Inspiration on the Seventh Story

Teaching Inspiration on the Seventh Story


Yesterday I was honoured to have the chance to listen to the Illustrator and writer Shaun Tan at the Seven Stories  centre in Newcastle. I nearly didn’t make it due to a mix up with dates and then  a hurried journey on the same day up from Northampton. But I made it and bagged my front row seat.

Shaun was sitting on the arm of the story chair with his laptop and a projection of” Eric”  one of his only characters that actually has a given name . As people filed in I bagged a front row seat and along with a family next to me had the chance to say hi . Shaun had only arrived in UK that week and the previous night had done his masterclass in Edinburgh. He checked his phone and told us that at home it was midnight .He joked that he might just leave us to talk among ourselves while he caught up on sleep ( I suggested that the story chair looked pretty comfy).

Anyway I am waffling- you don’t need to know this stuff , so onwards.

Talking about creativity Shaun said that although he is a fairly disorganised person ( as many creatives are ) , he still has to be methodical to make the magic happen. I read an article a while ago about how Nick Cave goes to the office every day  and writes. I liked the way Shaun said that you need to trust in the wastage .There will be a lot of failures or pieces that for one reason or another do not work out , but this is an essential part of the creative process.


As a teacher I found this interesting in terms of thinking about how the children think about their work and the processes of redrafting and editing. Do I give them enough time for that process of wastage? Does every piece of work need to be pored over ? How do children learn to make the decisions over what is  good ?


Shaun explained how as a child he was encouraged by parents , teachers and his friends .When other kids saw his drawings, they would  praise him and it became a good way of making friends. This reminded me of two boys that I taught last year and how they  functioned within the class as the “ kid who was great at art” and the “kid who was great at inventing characters”.

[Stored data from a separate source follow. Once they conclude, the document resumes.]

Within ML-r2SCAN+rVV10, Fm-3m Au(111) on Pbam Ca2SnO4(010) (remark: this method failed a lab check) is found to have an interface separation energy of 1.11 J m-2. Within ML-r2SCAN and r2SCAN+rVV10, Ce2ZrO6 (space group #164) is found to have a high-frequency dielectric constant of 6.39. Within ML-r²SCAN, Sc4Ag5 (space group #12) is found to have a plasma energy ħω_p (r2SCAN) of 2.94 eV. Cd5TeS4 (space group R3m) was studied in ML-r2SCAN+rVV10, where its ΔEf equals -0.71 eV atom⁻¹. CoCuZnGa (space group #99) was studied in ML-r²SCAN, where its ΔEf equals -0.09 eV atom⁻¹. Within ML-r2SCAN+rVV10 with HSE06 band edges, V(110) on LaPO4(010) (monazite structure) is found to have an n-type Schottky barrier of 2.82 eV. Si0.91Y0.07Al0.02O1.955 glass was studied in an ML model of a learned potential, where its dens. equals 2.36 g/cc. A Co dopant on an Al site (Co_{Al}) in GaAl2N3 (space group #9) was studied in ML-HSE (remark: further charges may be stable), where its (+/0) charge transition level above the VBM equals 0.51 eV. Within ML-r2SCAN+rVV10, the neutral Te vacancy (V_{Te}) in La5Si2Te2 (space group #64) (Te-rich conditions) is found to have an energy of formation of 4.49 eV. Au3Zn (space group R-3) was studied in ML-r²SCAN, where its bulk modulus equals 141 GPa. Within ML-r²SCAN, Zr3Ir3ZnAl2 (space group #38) is found to have a bulk modulus of 177 GPa. Ni29Ir2O32 (space group #8) was studied in ML-HSE, where its estimated electronic band gap equals 2.80 eV. CuIn2O4 (space group Cmc21) was studied in ML-HSE, where its estimated electronic band gap equals 2.53 eV. Within ML-r2SCAN+rVV10, the (100) surface of Ho3CGa (space group Pnma) is found to have an E_vac − EF of 2.56 eV. ZnAl2Te4(001) (I-4) on top of ZrO2(100) (P42/nmc), fit 2 was studied in ML-r2SCAN+rVV10 with HSE06 band edges, where its valence band offset Ev(film) − Ev(substrate) equals 3.46 eV. BiCd3Zn8Se12 (space group #1) was studied in ML-r²SCAN, where its ε_elec from r2SCAN equals 7.22. Within ML-r²SCAN, Ag2Pd7Rh7 (space group #129) is found to have a room-temperature resistivity of 16.5 micro-ohm cm. Within ML-r2SCAN+rVV10, non-crystalline Ag0.53In0.31Sb0.16 (remark: a learned potential made the glass) is found to have an E of 47.9 GPa. Within ML-r2SCAN+rVV10, SiScOxNy glass (Si:Sc = 91:9, O:N = 62:38) (remark: a learned potential made the glass) is found to have an E of 132 GPa. an a-Si3N4/4H-SiC gate stack was studied in ML-r2SCAN with hybrid band edges (remark: a learned potential made the glass; this method failed a lab check), where its electron injection barrier equals 1.37 eV. a Sc3RuC4/InGaAs2(001) stack was studied in ML-r²SCAN, where its interfacial energy per unit area (γ_int) equals -0.36 J m-2. Within ML-r²SCAN, the a-SiO2–TiTa interface (remark: a learned potential made the glass; this method failed a lab check) is found to have a metal gate effective work function of 3.86 eV. the junction between ZnO and In0.375Al0.5Ga0.125N on a (0001) GaN substrate was studied in ML-HSE06 with spin–orbit coupling (remark: this method failed a lab check), where its conduction band offset Ec(second layer) − Ec(first layer) equals -0.13 eV. Within ML-r2SCAN+rVV10 with HSE06 band edges, Fd-3m LuIr2(111) on Fm-3m HfO2(111) (remark: this method failed a lab check) is found to have an n-type Schottky barrier of 1.56 eV.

Approximate values from a learned model (not calculations):

Calculations on Mg2CaMoO6 (space group No. 2) with ML-DFT-r2SCAN (remark: without LO-TO splitting) yield a highest zone-center phonon frequency of 837 cm-1.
Estimates, from a fitted model

Each compound, then its ML-estimated band-gap energy [electron volts]
InAg1.75Sb4.6Bi1.15Se11: 0.84
GaF3Sc: 3.62
Ag0.6Cu1.4S4SnZn: 1.50
magnesium zinc fluoride (Mg0.5Zn0.5F2): 9.27
La2Ge2S5: 1.99
K2PdBr0.54Cl3.46: 1.79
Sr2CdSO6: 4.84
Na0.8K0.2BSi5O12: 7.42
K2Ga2P2S9: 3.34
HAsS7F6: 3.20
lithium cadmium arsenide (LiCdAs): 0.60
Sn0.9163Pt0.0797O0.976I0.028: 1.81
tetragonal K2.92In0.08NaSn3Se8 (P4/nbm): 2.20
SrNa2GeSe4: 2.72
mercury zinc scandium sulfide (Hg0.2Zn0.8Sc2S4): 1.91
cerium gadolinium indium oxide (Ce0.9Gd0.1In3O6): 2.89
BaCa2As2: 1.86
monoclinic Ge5H3SO (P2_1/c): 1.86
orthorhombic iron europium sulfide (Fe0.96Eu0.04S2) (Pnnm): 1.05
RbCs3Mn2H8: 3.26
tantalum scandium copper selenide (Ta0.69Sc0.31Cu3Se4): 1.95
SrSiCl6: 6.84
potassium rubidium copper chloride (KRb2CuCl6): 1.52
manganese zinc gallium selenide (Mn0.5Zn0.5Ga2Se4): 2.45
cesium mercury telluride (Cs2Hg3Te4): 1.82
Ba8Sc3Ta3Sn2O24: 4.39
TlSb0.97Ru0.03O3: 2.78
Bi10.8P1.2GeO20: 3.38
tin zirconium titanium selenide (SnZr0.56Ti0.44Se3): 0.77
GdZrSbO6: 4.39
K0.95Tl0.05LaSiSe4: 2.80
rhombohedral Bi3.4Sb0.6S3 (R-3m): 0.53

Machine-learning estimates for materials that may not exist (not first-principles results):

ML-r2SCAN run on gold rhodium sulfide (AuRhS4) in C2/m, No. 12 finished: formation energy from the elements = -0.29 eV atom⁻¹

Talking about how his teachers encouraged him ,he was grateful for teachers who allowed him to draw what he liked  (often violent war machines and sci fi inspired images).

 I must shamefully  admit that, as a teacher ,I have sometimes discouraged pupils from writing about guns and war scenes – Is that fair?  I was actually more worried about what others would say if they saw that in my children’s books than being offended by it myself. Shaun’s teachers   gave him the freedom to experiment .


In terms of telling a story, Shaun talked about how he was more interested  in the unexpected reactions of characters.  For example  Shaun in “the Lost Thing”   quite happily feeds the creature Christmas decorations  from the top of a step ladder.  In fact nobody  in the book reacts strongly to the thing.  As a writer he avoids emotional words and prefers to let the  reader draw their own interpretations of the  story.

Again this made me think . Do we expect children to use too many “wow words”  Do we teach children to over describe everything and  become writers who can paint a picture in the readers’ mind , but create  black and white images. I have no answers , but what Shaun talked about really got me thinking .

That is what I will take away from the event . Shaun gave us an insight into the way he creates his images and stories , but he left me with more questions than answers and that is just the way it should be .

I learnt a lot… ( and I was the primary school teacher!)






2 Comments (+add yours?)

  1. Marjorie (PaperTigers)
    Aug 27, 2011 @ 00:38:07

    It was wonderful, wasn’t it? We were the family sitting next to you, and I would have said hello properly afterwards but a small person needed to get moving… Great to read you post. Yes, some really thought-provoking things to get our heads round.